_Prompt_
For each statement, answer yes or no as to whether it agrees with the passage on the word "frum" below, and quote the words of the passage that decide it. (a) The Yiddish word frei means "strict". (b) A person who is frum can be called a frummie. (c) Most other Chasidim look down on Chabad because very few of its people are BT's.

Frum – "firm", meaning, strictly observant, usu. equivalent to Haredi. Someone who's frum can be called a frummie. The oppposite of frum is fry or non-observant, which is really the Yiddish word frei, meaning "free". Frumkeit is the culture and religious practices which define strict jewish observance. Someone who grew up frum is called an "FFB", "frum from birth". FFB's in most places in the Haredi world (even in Chabad) look down on people who got religion later in life, so called "BT's" or bal-tshuvahs. Most other Chasidim look down on Chabad though because of their very high percentage of BT's.

_Source material_
DFT results

CaLa3Mn2TiNbO12 [No. 4] by r²SCAN+U => bulk modulus B 153 GPa
potassium cyanide (KCN) [No. 186] by r²SCAN => bulk modulus B 12 GPa [expt.: KCN (NaCl type, Fm-3m): bulk modulus 14.3 GPa]
Hf2TaC2N [No. 166] by r²SCAN => bulk modulus B 284 GPa
Li8Mn3Ti4O15 [No. 36] by r²SCAN+U => bulk modulus B 109 GPa
NaSbSe2 [No. 15] by r²SCAN+rVV10 => bulk modulus B 26 GPa
Pd3B [No. 62] by r²SCAN => bulk modulus B 192 GPa
Heusler Co2TiSn by PBEsol => bulk modulus B 187 GPa
CsSeO2F [No. 62] by r²SCAN => bulk modulus B 20 GPa
(NH4)5KTa6Cl20 [No. 8] by r²SCAN => bulk modulus B 11 GPa
NaMgCd6 [No. 187] by r²SCAN => bulk modulus B 46 GPa
MgB2C6 [P21/c] by r²SCAN => bulk modulus B 155 GPa
CoS2 [Pa-3] by r²SCAN => bulk modulus B 117 GPa [expt.: bulk modulus 118.3 GPa (cattierite, single crystal, isothermal, linear P-V fit to 3.6 GPa, static compression)]
Cs3Fe2Br9 [No. 167] by r²SCAN => bulk modulus B 13 GPa
V6InSn [No. 51] by r²SCAN => bulk modulus B 118 GPa
C4P2F12 [No. 2] by r²SCAN+rVV10 => bulk modulus B 12 GPa
alpha-barium metaborate by r²SCAN+rVV10 => bulk modulus B 48 GPa [expt.: BaB2O4 (β, R3): bulk modulus 60.6 GPa]
PrBi2O4Cl [No. 123] by r²SCAN+rVV10 => bulk modulus B 78 GPa
TiMoBe4 [P63/mmc] by r²SCAN => bulk modulus B 163 GPa
Cu3PdO4 [No. 65] by r²SCAN+U => bulk modulus B 169 GPa
K3Mn5Al2Ge2O18 [No. 1] by r²SCAN => bulk modulus B 71 GPa
L10-ordered MnGa by r²SCAN => bulk modulus B 101 GPa
diberyllium boride (Be2B) [No. 140] by r²SCAN => bulk modulus B 167 GPa [expt.: Be2B (Fm-3m): bulk modulus 152 GPa (ceramic, contains BeO and BeB2 impurities, some porosity)]
HfV2C [No. 129] by r²SCAN => bulk modulus B 172 GPa
YWO4 [No. 65] by r²SCAN+U => bulk modulus B 195 GPa
Ba7Ir6O19 [C2/m] by r²SCAN => bulk modulus B 113 GPa
RaCu2O3 [No. 141] by r²SCAN+U => bulk modulus B 103 GPa
Cu9Si12CO32F6 [P-1] by r²SCAN+U+rVV10 => bulk modulus B 44 GPa
BaYAuSe3 [No. 63] by r²SCAN+rVV10 => bulk modulus B 53 GPa
Cr2WO7 [No. 8] by r²SCAN => bulk modulus B 168 GPa
BeCN2 [P21/c] by r²SCAN => bulk modulus B 192 GPa
Ru2TaIn [No. 225] by r²SCAN => bulk modulus B 242 GPa
Ca2YCuOs4O14 [C2] by r²SCAN+U => bulk modulus B 183 GPa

With r2SCAN0, we obtain for SrCaAl$_{4}$O$_{8}$ [F$\bar{4}$3m] a calculated direct gap E$_{g}$,dir of 6.949 eV.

First-principles data

K2Li2TeSe3 in P3m1 (at 0.5 GPa) was studied in HSE06@PBE, where its calculated minimum direct energy gap equals 1.277 eV.
m-ZrO2 (uniaxially strained by +2% along [001], zero transverse strain) was studied in PBEsol, where its calculated minimum direct energy gap equals 3.658 eV. As measured, unstrained ZrO2 (monoclinic, P21/c) has a smallest direct gap of 5.3 eV (electron energy loss spectroscopy).
Within HSE06@PBE, 3C-GeC is found to have a calculated minimum direct energy gap of 4.571 eV.
cubic HfSrO3 in Pm-3m (+1.6% [110] uniaxial strain) was studied in GW (G0W0 from PBEsol), where its calculated minimum direct energy gap equals 5.705 eV. Experimentally, HfSrO3 (Pnma) has a band gap of 6.1 eV (film, spectroscopic ellipsometry).
Within PBEsol0, Al2ScLuO6 in I-42m is found to have a calculated minimum direct energy gap of 5.479 eV.
Within HSE06, antiperovskite Ca3SnO in Pm-3m is found to have a calculated minimum direct energy gap of 0.314 eV.
MgNa4Te2Cl2 in I4/mmm was studied in r2SCAN, where its calculated minimum direct energy gap equals 1.932 eV.
ordered Ga0.5Al0.5N in P4/mmm (uniaxially strained by -3% along [001], zero transverse strain) was studied in GW (G0W0 from PBE), where its calculated minimum direct energy gap equals 3.023 eV.
Within LDA, Al2Sc3InN6 in Cm (with the lattice vectors of InGa3Al2N6) is found to have a calculated minimum direct energy gap of 3.033 eV.
beta-AlGaO3 was studied in HSE06@PBE, where its calculated minimum direct energy gap equals 4.843 eV. In the lab, AlGaO3 (alloy, R-3c) shows a band gap of 6.45 eV (film, XPS energy-loss onset).
Within LDA, Bi2S3 in Pnma (-2% [010] uniaxial strain) is found to have a calculated minimum direct energy gap of 1.214 eV. In experiments on Bi2S3 (Pnma), the smallest direct gap is 1.7 eV (electrodeposited film).
Within optB88-vdW, wurtzite ZnSe in P63mc (+1% (0001) biaxial strain) is found to have a calculated minimum direct energy gap of 1.147 eV. As measured, unstrained ZnSe (wurtzite, P63mc) has a band gap of 2.8 eV (300 K, direct).
Within optB88-vdW, InScY6N8 in P2/m is found to have a calculated minimum direct energy gap of 0.531 eV.
Al4GaInN6 in Cm (+0.8% (100) biaxial strain) was studied in HSE06@PBE, where its calculated minimum direct energy gap equals 3.687 eV.
Within HSE06@PBE, SnGeSi2O8 in Imm2 (+1% [010] uniaxial strain) is found to have a calculated minimum direct energy gap of 4.609 eV.
HfZr2SiO8 in Amm2 was studied in HSE06, where its calculated minimum direct energy gap equals 5.180 eV.
Within LDA, GaScYN3 in P3m1 is found to have a calculated minimum direct energy gap of 1.642 eV.
Within HSE06, rutile GeO2 in P42/mnm is found to have a calculated minimum direct energy gap of 3.535 eV. As measured, it has a band gap of 4.6 eV (rutile, single crystal, spectroscopic ellipsometry).
Within HSE06, trigonal Se in P3221 is found to have a calculated minimum direct energy gap of 1.808 eV. Experiment gives it a smallest direct gap of 1.95 eV (at an unstated temperature).
Within PBE+U, wurtzite ZnO is found to have a calculated minimum direct energy gap of 1.530 eV. Measurements on it find a band gap of 3.4 eV.
BaSrZr2O6 in Amm2 (-0.5% biaxial strain in the (001) plane) was studied in vdW-DF-cx, where its calculated minimum direct energy gap equals 3.484 eV.
Within HSE06, 8H-ZnS is found to have a calculated minimum direct energy gap of 3.418 eV. When it is measured, the band gap is 3.83 eV (8H).
SnS2 in Fd-3m was studied in GW (G0W0 from PBE), where its calculated minimum direct energy gap equals 1.975 eV. Experiment gives SnS2 (P-3m1) a smallest direct gap of 2.88 eV (optical measurement).
Within r2SCAN, TiMnO3-II (-0.75% (0001) biaxial strain) is found to have a calculated minimum direct energy gap of 1.271 eV.
cubic perovskite SnPbO3 was studied in GW (G0W0 from PBE), where its calculated minimum direct energy gap equals 3.716 eV. As measured, SnPbO3 (Fd-3m) has a band gap of 2.8 eV (powder, UV-vis diffuse reflectance).
rock salt BaO in Fm-3m was studied in HSE06, where its calculated minimum direct energy gap equals 3.364 eV. When it is measured, the smallest direct gap is 3.98 eV (NaCl type, single crystal, 2 K, direct gap at X point).
AlPO4 in P21 (-3% (010) biaxial strain) was studied in HSE06@PBE, where its calculated minimum direct energy gap equals 7.403 eV.
Within GW (G0W0 from PBE), NaLiClBr in R3m (-2.25% uniaxial strain along [0001]) is found to have a calculated minimum direct energy gap of 7.125 eV.
HfO2 in P42/nmc (-3% biaxial strain in the (001) plane) was studied in GW (G0W0 from LDA), where its calculated minimum direct energy gap equals 6.608 eV. In the lab, unstrained HfO2 (phase not stated) shows a smallest direct gap of 5.9 eV.
Zn2GeSiN4 in P21 (uniaxially strained by -3% along [100], zero transverse strain) was studied in HSE06@PBE, where its calculated minimum direct energy gap equals 4.053 eV.
MgGeSn2N4 in C2 (under +4.5% shear between [001] and [010]) was studied in PBE, where its calculated minimum direct energy gap equals 0.914 eV.
rutile TiO2 was studied in HSE06, where its calculated minimum direct energy gap equals 3.391 eV. Experiment gives TiO2 (P42/mnm) a smallest direct gap of 3.2 eV (rutile).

_Response area_
(a) No: "the Yiddish word frei, meaning "free"".
(b) Yes: "Someone who's frum can be called a frummie."
(c) No: "because of their very high percentage of BT's".